To construct the codebook, we first sample, generate and collect local features from all fire and non-fire training image patches. Then we use k-means clustering algorithm to produce 500 centers after 50 iterations. The centers are the elements in a codebook, since they are the most representative local features appear in our training data. The feature searching, matching and encoding steps are the same as that in our system.

The precision-recall curves of five different local features are shown on the right column in Fig. 3. As can be seen from the figure, including color information can greatly improve the system performance. Overall, LAB histogram + SURF + RBF kernel achieves the best performance.

Figure 5: Two examples of candidate fire region proposing. The first row shows a surveillance video example with still background, the background modeling result is shown in (a), and the mask of candidate regions is shown in (c). The second row shows a video with moving background. The candidate fire region mask shown in (e) is found by a multi-level threshold.

2.5 Keypoint sampling VS. dense sampling

All previous experiments we conduct used keypoint sampling strategy in both codebook construction and classification. Recent researches like Jurie05ICCV and NJT06 indicate that dense sampling gives better results than keypoint sampling in local feature based object classification. We now sample over the whole image using SURF kernels with several predetermined intervals and scales, in both codebook construction and classification stage. The difference between keypoint sampling and dense sampling is shown in Fig. 4.

dense sampling keypoint sampling
SURF 84.8485 76.431
RGB + SURF 86.1953 79.1245
HSV + SURF 84.1751 85.1064
LAB + SURF 92.2559 84.8484
YUV + SURF 85.1852 80.4713
Table 1: Precision comparisons of two sampling strategies

Result of comparison between both sampling strategies is shown in Table. 1 . We find that dense sampling outperforms keypoint sampling in most cases,which is consistent with the conclusion in Jurie05ICCV . In smooth surfaces like walls and ceilings, Fast Hessian detector may find few keypoints, which is an impact on classification results. In contrast, dense sampling can gather sufficient information of an image, hence it is more robust.

64-dimension 128-dimension
SURF 84.8485 85.5218
RGB + SURF 86.1953 85.5218
HSV + SURF 84.1751 86.8687
LAB + SURF 92.2559 92.5925
YUV + SURF 85.1852 86.532
Table 2: Accuracy comparison of SURF and SURF-128

2.6 Surf vs. Surf-128

SURF-128 is an extended SURF descriptor that has 128 dimensions. It calculates the sums of positive and negative Laplacian separately, and the resulting signs in the descriptor distinguish positive gradient change from negative one. In our problem, it may be able to distinguish bright flame from dark background. Although SURF-128 is generally more distinctive than standard 64-dimensional SURF, it will significantly slow down the matching step. We compare SURF-128 with standard SURF to find out whether it deserves the extra cost. As shown in Table 2, on average, SURF-128 is only slightly better. In the worst case, SURF-128 is worse than standard SURF. Therefore, we abandon SURF-128 for our real-time fire detection.

3 System Implementation

As shown in Fig.2, our fire detection system consists of three cascaded parts: (1) candidate fire regions proposing by a background model, (2) fire region classifying with color-texture features and a dictionary of visual words, and (3) temporal verifying. We will discuss each part in detail in following three sections respectively.

□ □ □

» **Exercise brief**:
Answer these questions from the text on the fire detection system.
(a) How many centers does the k-means clustering algorithm produce, and after how many iterations?
(b) What precision does Table 1 give for LAB + SURF with dense sampling?
(c) How many dimensions does the SURF-128 descriptor have, and which step does it significantly slow down?

» **Extracted material**:
□ □ □

{"compound": "CsCoO2 (cesium cobalt oxide)", "space_group": "P4/nmm", "method": "r2SCAN+rVV10", "remark": "not the ground state; doubtful: it relaxed to a cell whose proportions differ from the given one's by over 8%", "formation energy [eV/atom]": -1.39}
{"compound": "Ga3Al2AsSb4", "space_group": "Imm2", "method": "LDA", "remark": "doubtful: it includes the strain energy of another functional's geometry", "formation energy [eV/atom]": -0.16}
{"compound": "Co2NiCu3Sn6 intermetallic", "space_group": "R-3", "method": "r2SCAN+rVV10", "formation energy [eV/atom]": -0.02}
{"compound": "Cs2ZrCl6", "space_group": "P-3m1", "method": "HSE06", "formation energy [eV/atom]": -2.16, "experiment": "Cs2ZrCl6 (Fm-3m): formation enthalpy -1992 kJ/mol (298 K)"}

Simulation summary

rhombohedral CsBe2BO3F2 [R32, #155] | r²SCAN | shear modulus: 37.3 GPa | Young modulus: 92.4 GPa | Poisson ratio (ν): 0.24 | theoretical density: 3.36 g/cm³ | bulk modulus of elasticity: 42.2 GPa | universal anisotropy index (5G_V/GR + KV/KR − 6): 3.9
tetragonal CoFeYSi2 [I-4m2, #119] | r²SCAN | shear modulus: 104 GPa | Young modulus: 243 GPa | Poisson ratio (ν): 0.17 | theoretical density: 5.88 g/cm³ | bulk modulus of elasticity: 122 GPa | universal anisotropy index (5G_V/GR + KV/KR − 6): 0.07
Cs2MnSnTe4 [Fddd] | r²SCAN+rVV10 | shear modulus: 6.0 GPa | Young modulus: 15.6 GPa | Poisson ratio (ν): 0.31 | theoretical density: 4.81 g/cm³ | bulk modulus of elasticity: 13.2 GPa | universal anisotropy index (5G_V/GR + KV/KR − 6): 0.92
monoclinic AuNaSe2 [P21/c, #14] | r²SCAN | shear modulus: 14.1 GPa | Young modulus: 36.4 GPa | Poisson ratio (ν): 0.29 | theoretical density: 6.46 g/cm³ | bulk modulus of elasticity: 28.3 GPa | universal anisotropy index (5G_V/GR + KV/KR − 6): 1.4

First-principles data

a-SiO2 (1 OH per 6 Si, Si36O75H6 supercell), reaction Si-O + H2 → Si-H + H-O of one molecule with one Si-O bond, single reaction site picked for a low TS: breaking bond 1.64 Å, first shell of attacked Si 4 O, first shell of leaving O 2 Si, angle at leaving atom 120° by PBE0-D3(BJ) on r²SCAN+rVV10 geometries (remark: the same calculation in r2SCAN+rVV10 missed its lab check on reaction energies; the glass is a bond-switching model) -> reaction energy (from the free gas and the empty glass, negative if favourable) 0.66 eV
non-crystalline Al2O3, reaction Al-O + H2S → Al-SH + H-O of one molecule with one Al-O bond, breaking one 1.88 Å bond picked so that both TS and product lie low in energy, where the target Al has 5 bonds to O and the outgoing O has 3 to Al, the breaking one meeting the others at 94° and 131° by r²SCAN on r²SCAN+rVV10 geometries (remark: the same calculation in r2SCAN+rVV10 missed its lab check on reaction energies; a learned potential made the glass; other bonds change too; the search is unsure in glasses with a metal; the attacked bond doesn't fully break) -> reaction energy (from the free gas and the empty glass, negative if favourable) 0.51 eV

□ □ □

» **Solution to the exercise**:
(a) 500 centers after 50 iterations.
(b) 92.2559.
(c) It has 128 dimensions and significantly slows down the matching step.